Exercise objective:
Your job is to set down the stretch of entries that opens with the line containing "A: The mean electron effective mass is 0.61" and closes with the line containing "Task: estimate the revM06". Keep both end lines, copy each exactly, and add nothing.

Dataset entries:
::::::::::

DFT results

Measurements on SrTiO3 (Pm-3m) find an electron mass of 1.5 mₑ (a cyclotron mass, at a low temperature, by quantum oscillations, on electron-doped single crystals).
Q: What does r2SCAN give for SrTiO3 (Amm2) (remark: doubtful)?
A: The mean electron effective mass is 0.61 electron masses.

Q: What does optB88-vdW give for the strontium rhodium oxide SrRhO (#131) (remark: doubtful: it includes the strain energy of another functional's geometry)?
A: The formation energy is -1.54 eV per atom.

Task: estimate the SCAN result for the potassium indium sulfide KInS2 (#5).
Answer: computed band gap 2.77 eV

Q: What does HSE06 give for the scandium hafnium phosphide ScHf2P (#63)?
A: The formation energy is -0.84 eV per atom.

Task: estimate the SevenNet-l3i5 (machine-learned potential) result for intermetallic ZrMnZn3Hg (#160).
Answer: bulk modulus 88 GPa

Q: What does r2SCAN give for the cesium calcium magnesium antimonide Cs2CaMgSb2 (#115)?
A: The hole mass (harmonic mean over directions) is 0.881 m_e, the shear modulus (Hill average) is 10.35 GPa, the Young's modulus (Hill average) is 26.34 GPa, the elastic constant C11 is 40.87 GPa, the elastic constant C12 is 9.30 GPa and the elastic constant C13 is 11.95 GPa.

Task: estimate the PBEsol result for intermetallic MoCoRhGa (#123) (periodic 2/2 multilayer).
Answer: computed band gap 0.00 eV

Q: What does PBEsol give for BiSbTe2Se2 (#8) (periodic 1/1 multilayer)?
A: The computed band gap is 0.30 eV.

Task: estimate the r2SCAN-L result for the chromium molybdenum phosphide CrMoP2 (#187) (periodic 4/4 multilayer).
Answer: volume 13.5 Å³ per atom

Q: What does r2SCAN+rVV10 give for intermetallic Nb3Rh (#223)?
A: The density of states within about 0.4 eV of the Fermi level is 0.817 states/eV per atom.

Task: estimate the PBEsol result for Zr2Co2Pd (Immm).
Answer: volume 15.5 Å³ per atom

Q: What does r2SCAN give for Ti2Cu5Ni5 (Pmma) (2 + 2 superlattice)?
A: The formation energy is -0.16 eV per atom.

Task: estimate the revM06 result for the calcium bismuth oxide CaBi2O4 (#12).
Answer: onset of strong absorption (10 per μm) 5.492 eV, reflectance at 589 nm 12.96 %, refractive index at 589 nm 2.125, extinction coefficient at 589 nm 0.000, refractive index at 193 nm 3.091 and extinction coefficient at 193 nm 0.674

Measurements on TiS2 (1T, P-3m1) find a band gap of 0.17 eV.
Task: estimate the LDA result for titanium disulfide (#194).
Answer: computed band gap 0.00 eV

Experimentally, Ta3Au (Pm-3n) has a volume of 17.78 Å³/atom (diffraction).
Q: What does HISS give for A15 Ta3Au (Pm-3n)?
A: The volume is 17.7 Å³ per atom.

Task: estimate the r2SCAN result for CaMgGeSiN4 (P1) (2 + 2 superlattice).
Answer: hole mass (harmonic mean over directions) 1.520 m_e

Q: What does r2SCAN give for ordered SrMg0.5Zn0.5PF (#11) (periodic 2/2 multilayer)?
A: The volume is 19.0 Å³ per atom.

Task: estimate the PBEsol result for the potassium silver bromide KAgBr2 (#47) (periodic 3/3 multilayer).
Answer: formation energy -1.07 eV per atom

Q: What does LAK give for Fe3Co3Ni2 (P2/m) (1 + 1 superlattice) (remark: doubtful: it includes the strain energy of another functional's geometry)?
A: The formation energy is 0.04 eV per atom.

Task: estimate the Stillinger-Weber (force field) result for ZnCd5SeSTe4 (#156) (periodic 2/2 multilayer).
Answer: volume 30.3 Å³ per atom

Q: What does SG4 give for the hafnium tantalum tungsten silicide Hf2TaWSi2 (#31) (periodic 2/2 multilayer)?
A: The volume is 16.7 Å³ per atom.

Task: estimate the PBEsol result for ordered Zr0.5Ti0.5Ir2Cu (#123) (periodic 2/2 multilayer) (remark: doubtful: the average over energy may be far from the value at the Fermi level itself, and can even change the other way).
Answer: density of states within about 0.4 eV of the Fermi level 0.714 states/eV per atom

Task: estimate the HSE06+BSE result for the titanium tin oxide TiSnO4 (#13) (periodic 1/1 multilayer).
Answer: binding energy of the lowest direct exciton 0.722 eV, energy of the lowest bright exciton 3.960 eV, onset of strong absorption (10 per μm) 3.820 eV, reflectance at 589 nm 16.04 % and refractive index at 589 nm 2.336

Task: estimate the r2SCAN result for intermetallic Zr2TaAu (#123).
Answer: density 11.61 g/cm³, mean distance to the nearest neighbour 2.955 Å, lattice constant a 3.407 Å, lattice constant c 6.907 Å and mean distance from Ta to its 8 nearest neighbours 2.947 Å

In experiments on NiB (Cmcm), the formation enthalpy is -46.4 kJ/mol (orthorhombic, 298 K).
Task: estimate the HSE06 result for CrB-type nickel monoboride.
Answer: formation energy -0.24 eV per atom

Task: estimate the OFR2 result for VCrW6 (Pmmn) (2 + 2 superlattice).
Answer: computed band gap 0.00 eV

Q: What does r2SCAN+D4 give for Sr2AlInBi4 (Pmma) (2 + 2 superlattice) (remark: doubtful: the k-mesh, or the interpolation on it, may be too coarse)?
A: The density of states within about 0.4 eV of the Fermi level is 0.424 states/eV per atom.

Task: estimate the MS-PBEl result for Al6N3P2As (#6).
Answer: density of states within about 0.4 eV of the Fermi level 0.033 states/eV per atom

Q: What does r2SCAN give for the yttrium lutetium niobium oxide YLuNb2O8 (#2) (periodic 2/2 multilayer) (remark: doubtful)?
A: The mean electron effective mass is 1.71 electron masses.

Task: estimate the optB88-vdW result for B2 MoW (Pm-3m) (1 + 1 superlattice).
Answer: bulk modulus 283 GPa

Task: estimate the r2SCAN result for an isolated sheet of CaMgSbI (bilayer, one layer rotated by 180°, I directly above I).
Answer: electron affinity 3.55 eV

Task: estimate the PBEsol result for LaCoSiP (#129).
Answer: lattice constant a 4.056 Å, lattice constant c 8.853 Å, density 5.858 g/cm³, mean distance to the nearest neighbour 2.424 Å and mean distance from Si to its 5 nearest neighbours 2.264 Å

::::::::::

Expected output:
A: The mean electron effective mass is 0.61 electron masses.

Q: What does optB88-vdW give for the strontium rhodium oxide SrRhO (#131) (remark: doubtful: it includes the strain energy of another functional's geometry)?
A: The formation energy is -1.54 eV per atom.

Task: estimate the SCAN result for the potassium indium sulfide KInS2 (#5).
Answer: computed band gap 2.77 eV

Q: What does HSE06 give for the scandium hafnium phosphide ScHf2P (#63)?
A: The formation energy is -0.84 eV per atom.

Task: estimate the SevenNet-l3i5 (machine-learned potential) result for intermetallic ZrMnZn3Hg (#160).
Answer: bulk modulus 88 GPa

Q: What does r2SCAN give for the cesium calcium magnesium antimonide Cs2CaMgSb2 (#115)?
A: The hole mass (harmonic mean over directions) is 0.881 m_e, the shear modulus (Hill average) is 10.35 GPa, the Young's modulus (Hill average) is 26.34 GPa, the elastic constant C11 is 40.87 GPa, the elastic constant C12 is 9.30 GPa and the elastic constant C13 is 11.95 GPa.

Task: estimate the PBEsol result for intermetallic MoCoRhGa (#123) (periodic 2/2 multilayer).
Answer: computed band gap 0.00 eV

Q: What does PBEsol give for BiSbTe2Se2 (#8) (periodic 1/1 multilayer)?
A: The computed band gap is 0.30 eV.

Task: estimate the r2SCAN-L result for the chromium molybdenum phosphide CrMoP2 (#187) (periodic 4/4 multilayer).
Answer: volume 13.5 Å³ per atom

Q: What does r2SCAN+rVV10 give for intermetallic Nb3Rh (#223)?
A: The density of states within about 0.4 eV of the Fermi level is 0.817 states/eV per atom.

Task: estimate the PBEsol result for Zr2Co2Pd (Immm).
Answer: volume 15.5 Å³ per atom

Q: What does r2SCAN give for Ti2Cu5Ni5 (Pmma) (2 + 2 superlattice)?
A: The formation energy is -0.16 eV per atom.

Task: estimate the revM06 result for the calcium bismuth oxide CaBi2O4 (#12).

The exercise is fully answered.